9 FAM 502.6-4 (U) Diversity Visa Processing
a. (U) Diversity Visa Chargeability, Numerical Control:
(1) (U) DV Numerical Control: The Department will have centralized control of the DV numerical limitation. (See 9 FAM 503.4.)
(2) (U) DV Chargeability: As stated in the regulatory definition, the normal rules of chargeability apply to INA 203(c) immigrants. Many applicants may seek beneficial treatment from the rules of cross chargeability, as in the following examples:
(a) (U) A spouse or child born in a country that is not among those for which DVs are available (a non-qualifying country) may use the principal registrant’s chargeability when he or she is accompanying or following-to-join;
(b) (U) A child born in a non-qualifying country in which neither parent was born nor was a resident at the time of the child’s birth, may claim the birthplace of either parent;
(c) (U) A principal registrant born in a non-qualifying country and the spouse who was born in a qualifying country may be issued DVs, provided the relationship was established prior to submitting the entry.

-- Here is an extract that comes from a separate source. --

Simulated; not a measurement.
{"series": "A molecule breaks one of a surface atom's bonds (the etchant: HF; the proton's relay: NH₃; the surface: β-Si₃N₄(0001) with 6.0 OH and 6.0 NH per nm²; the site: 1; the atom's end groups at first: F; the kind of bond: one to the solid; the earlier steps' gas: HF)", "what_changes": "the number of earlier steps on that atom, and where an atom has unlike bonds the one that breaks", "about": "These values are gathered from the members' own records, and the series may have further members that aren't given here. A pair of members is compared in the methods that have both. The methods disagree on it if two put it in opposite orders, each by more than any stated margin, and it's otherwise too close to tell if one is within that margin. Signs are counted likewise. A percentage is null where the mean size is within the margin. Agreement between methods doesn't show that they're right.", "quantities": [{"quantity": "the barrier from the lowest earlier minimum on the surface to the saddle, in eV", "methods_and_checks": [{"for": ["0, (*N)₂(*NH)SiF, bond to *N (a back bond)", "2, (*N)SiF₃, bond to *N (a back bond)"], "about": "Plane-wave PAW DFT on slabs in VASP 6.6.1, with no zero-point terms. A learned potential proposed the structures, r²SCAN+rVV10 converged them, and any other method is a single point on those. Where 19 saddles from the same search were set against experiments, mostly for small molecules on silicon and metals, r²SCAN+rVV10's energy from the gas was off by 0.38 eV on average (76% of their mean size), and too low in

In such instances, however, both applicants are considered principal applicants for the purpose of cross-chargeability and must be issued visas and apply for admission to the United States.
(d) (U) A principal registrant born in a country that is among those for which DVs are available may derive a more favorable foreign state of chargeability from an accompanying alien spouse. For example, a principal applicant from a DV eligible country from a high-admission region may claim a more favorable chargeability from a spouse, who is from a DV eligible country from a low-admission region, provided the relationship was established prior to submitting the DV entry. In such instances, however, both applicants are considered principal applicants for the purpose of cross-chargeability and must be issued visas and apply for admission to the United States simultaneously.

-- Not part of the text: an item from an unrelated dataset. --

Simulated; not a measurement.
{"formula": "PtSe2", "space_group": "P-3m1", "property": "relaxed structure and ground state", "method": {"name": "HSEsol", "program": "dft", "in_general": "The crystal is relaxed with density functional theory in a plane-wave PAW code, using HSEsol, a hybrid of PBEsol with a quarter of exact exchange at short range, with spin. DFT starts from a learned potential's guess (PET-MAD or PET-OMat) where that lies near the starting structure, and from the starting structure too where the guess goes far. A few collinear magnetic orders are tried wherever a moment survives, and the relaxation keeps the starting symmetry unless such an order lowers it. All this is at 0 K, for perfectly ordered crystals, without zero-point energy, spin–orbit coupling, a Hubbard U or long-range dispersion forces. Here r²SCAN relaxes each crystal first and searches its magnetic orders. HSEsol then relaxes it again on a coarser k-mesh, and its energy is corrected to the usual mesh by the change that r²SCAN shows between the two. In HSE06, where we tested it, that leaves an error of about 2 meV per atom in an insulator, and up to 20 in a metal. Where both functionals give a crystal no moments and a gap of over 0.15 eV, and r²SCAN shows that the coarser mesh displaces its structure, that is corrected in the same way.", "caveats": ["HSEsol keeps HSE06's screening length, which HSE06's authors chose partly by its agreement with 13 solids' measured band gaps, and this crystal may have been among them."]}, "structure": {"cell": {"a": 3.694, "c": 5.378}, "sites": [["Pt", "1a", 0, 0, 0], ["Se", "2d", "1/3", "2/3", 0.238]], "relaxed_in": "HSEsol", "starting_structure": "a measured one from the Crystallography Open Database", "before_relaxation": {"space_group": "P-3m1", "cell": {"a": 3.731, "c": 5.072}, "sites": [["Pt", "1a", 0, 0, 0], ["Se", "2d", "1/3", "2/3", 0.25]]}}, "values": {"volume_Å3_per_atom": 21.19, "density_g_per_cm3": 9.22, "formation_energy_eV_per_atom": -0.507, "band_gap_eV": 0.24, "least_direct_gap_eV": 0.87, "magnetic_order": "none"}, "measured": ["Measured at an unlisted temperature: a = 3.731 Å and c = 5.072 Å (Zeitschrift für Physikalische Chemie, Abteilung B: Chemie der Elementarprozesse, Aufbau der Materie 2, 349, 1929; COD 1539198). Cells that old were often given in kX units, and so may be 0.2% too short. The relaxed volume is 3.9% larger. In the measured cell, the relaxed fractional coordinates put every atom within 0.07 Å of its measured place."], "notes_on_the_results": {"notes": ["Relaxed PtSe₂: space group P-3m1, 3 atoms in the primitive cell, 21.19 Å³ per atom, 9.22 g/cm³", "Neighbours: Pt has 6 Se at 2.49 Å [PtSe₆ octahedron, angles 84 to 96°]. Se has 3 Pt at 2.49 Å. The shortest Pt–Pt distance is 3.69 Å.", "The strongest bonds, judged by their lengths, form layers, and the shortest contact between those is Se–Se at 3.53 Å.", "Formation energy: −0.507 eV per atom, from fcc Pt (space group Fm-3m, ferromagnetic in the lowest state that our search found in HSEsol, unlike the real metal) and trigonal Se (space group P3_121).", "Magnetism: no moments. No lower state with moments came from a search in r²SCAN, or from a start with high spins in HSEsol.", "r²SCAN had relaxed the crystal to 23.26 Å³ per atom.", "Band gap (HSEsol): 0.24 eV, indirect, from Γ to a point near k = (0, 0.28, 0.3). The least direct gap is 0.87 eV, at a point near k = (0, 0.26, 0.27). On this structure r²SCAN's gap is 0.08 eV, and its least direct gap is 0.57 eV. Here k is in the reciprocal axes of the conventional cell."]}, "run_times": {"this_calculation": ["r²SCAN single point, 4 runs (3 atoms): from 1 s (144 k-points) to 4 s (800 k-points) on 4 vCPUs (AMD EPYC), summing to 12 s.", "r²SCAN relaxation, 3 runs (3 atoms): from 5 s (288 k-points, 2 steps) to 23 s (288 k-points, 10 steps) on 4 vCPUs (AMD EPYC), summing to 43 s.", "HSEsol single point, 5 runs (3 atoms): from 8 s (144 k-points) to 21 s (144 k-points, spin-polarised) on 16 vCPUs, summing to 68 s.", "PBEsol+U single point (3 atoms, 36 k-points, spin-polarised): 2 s on 4 vCPUs (AMD EPYC).", "HSEsol relaxation, 2 runs (3 atoms, 144 k-points): 18 s (2 steps) and 74 s (9 steps) on 16 vCPUs.", "r²SCAN single point with band energies, 3 runs (3 atoms, 450 k-points): from 2 s (bands at 15 k-points) to 5 s (bands at 255 k-points) on 4 vCPUs (AMD EPYC), summing to 11 s.", "HSEsol single point with band energies, 3 runs (3 atoms, 288 k-points): from 24 s (bands at 3 k-points) to 58 s (bands at 11 k-points) on 16 vCPUs, summing to 2.2 min.", "Together these used 83 vCPU-minutes."]}}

b. (U) Diversity Visa Entries and Applications:
(1) (U) Diversity Visa Entries – Overview:
(a) (U) General Instructions for DV Entries:
(i) (U) The regulatory requirements in 22 CFR 42.33 stipulate what information must be included on the DV electronic entry form, such as name, photo requirement, etc., as well as other requirements for the program. The electronic entry form is considered the petition required by 22 CFR 42.33 and INA 204(a)(1)(I).
(ii) (U) Each year, the Department establishes a period of at least 30 days in which individuals may enter the DV lottery to apply for a visa the next fiscal year and publishes a notice in the Federal Register. The Federal Register notice includes the exact dates of the registration period.
(b) (U) Number of DV Entries:
(i) (U) Only one entry by or for each person is allowed during each registration period. Submission of more than one entry disqualifies the applicant from selection. Registrants may be disqualified at any time if more than one entry is discovered. Registrants may prepare and submit their own entries, or have someone submit the entry for them.
(ii) (U) Spouses, if both are qualified, may each submit one entry. If either is selected, the other is entitled to seek derivative status.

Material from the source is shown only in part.